With 18 of 30 Major League Baseball teams experiencing a YoY attendance decline, many are asking what the league can do to stop the slide and spark a return to the ballpark. Alleviating the friction that prevents fans from watching league games seems like a reasonable place to start, but defined home markets and existing local broadcast deals complicate the matter. There is hope on the horizon though. With technology continuing to improve, young fans gravitating towards players over teams and MLB considering reallocating digital media rights to its teams (as opposed to the RSNs), it’s possible if not likely that the future will be one in which fans willing to pay for games “on demand” have that option.
Howie Long-Short: Major League Baseball’s blackout policy is in place to promote competitive balance. While the league sells national broadcast and distribution rights and those revenues are split evenly amongst its teams, the clubs retain 100% of local broadcast revenues. If defined home territories didn’t exist, the league’s most popular franchises [and the RSNs they play on] would appear on TV sets across the country, while the remainder of the league’s teams would struggle to even gain carriage in their local markets; and needless to say, it’s difficult for a team to build a local following if the games aren’t being broadcast on television.

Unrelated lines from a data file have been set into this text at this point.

Compound	Symmetry	Theory	Result
LiCuO	I4/mmm	DFT (r2SCAN)	density 4.25 g/cm^3; signed distance to the hull of all other phases (positive above) -8 meV per atom; cohesion energy 4.06 eV/atom
YZnPO	R-3m	r2SCAN+rVV10	density 5.14 g/cm^3; signed distance to the hull of all other phases (positive above) -48 meV per atom; cohesion energy 5.22 eV/atom
Sr2Zn2GaSi	Fmmm	r2SCAN+rVV10	density 4.59 g/cm^3; signed distance to the hull of all other phases (positive above) 52 meV per atom; cohesion energy 2.94 eV/atom; electronic density of states at the Fermi level N(E_F) 0.61 per eV per atom
La3IrSn	Pnma	DFT (r2SCAN)	density 7.27 g/cm^3; signed distance to the hull of all other phases (positive above) 70 meV per atom; cohesion energy 5.22 eV/atom; electronic density of states at the Fermi level N(E_F) 0.97 per eV per atom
[DFT (PBEsol)] gamma-CuBr (space group F-43m), +1.6% uniaxial strain along [110], other dimensions held: average nearest-neighbor distance = 2.432 angstrom, smallest first-neighbour distance of copper = 2.432 angstrom, longest Cu bond length in the first coordination shell = 2.434 angstrom
[DFT (PBEsol)] Sb2Te3, freestanding sheet: average nearest-neighbor distance = 3.013 angstrom, thickness between the outermost atoms = 7.343 angstrom, cell parameter a = 4.239 angstrom, ⟨d⟩ from the Sb site to its 6 NNs = 3.061 angstrom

With several operators in each MLB market, the RSN distributing the home team’s rights must strike deals with multiple carriers (if all fans in-market are to have access to the games). If the RSN and a cable company are unable to come to an agreement, the local team’s games aren’t broadcast to that carriers’ subscribers; those same fans also aren’t eligible to watch the home team’s games through MLB.tv or MLB Extra Innings as those services exclusively carry to out-of-market broadcasts. The blackout policy is meant to protect the RSNs – which pay teams significant amounts of money for their local broadcast rights on an exclusive basis – from losing in-market viewers to a national package.
Blackouts were particularly disruptive to baseball fans when cable television companies were the primary method of RSN distribution. As distribution technology has advanced and the reliance on cable has eased, MLB’s blackout policy has had less of an impact on fans. Those who reside in cable blackout zones can now subscribe to a satellite provider like DirecTV (has RSNs with the broadcast rights to 27 of the 29 U.S. based clubs, Phillies and Dodgers excluded) or a virtual MVPD service like YouTube TV (has RSNs with rights to 22 teams’ games) and catch the home team’s games unencumbered by territorial restrictions.
Howard Handler, former head of NFL and MLS marketing (currently leading h2 Advisors), explained that blackouts are the result of your classic “rights seller vs. fan centric” conflict. “Teams, leagues, owners of intellectual property have historically sold media rights to the highest bidder, technology has now created the ability for them to go direct-to-consumer I expect leagues to ensure that during their next round of media rights negotiations the fans’ ability to watch all of the games – for a price – is protected. These entities are in the business of maximizing the value of their rights and you do that by making them available as broadly and expansively as possible. It’s simply not logical to impede the access and engagement of your highest value customers.”
Fan Marino: MLB teams’ home television territories are not defined by a common radius from ballparks, but by a multitude of factors including historic broadcast patterns, team marketing initiatives, geographic location and fan interest – which leads to multiple teams claiming large swathes of the country without a local franchise. No state makes it more difficult for fans to watch MLB games than Iowa, where the Brewers, Cardinals, Royals, Cubs, Twins & White Sox all stake a claim to the market. With cable operators in the Hawkeye state unlikely to carry the RSNs that broadcast those teams’ games and blackout rules preventing the games from being shown on a national package, fans in Iowa aren’t getting to watch much AL or NL Central ball.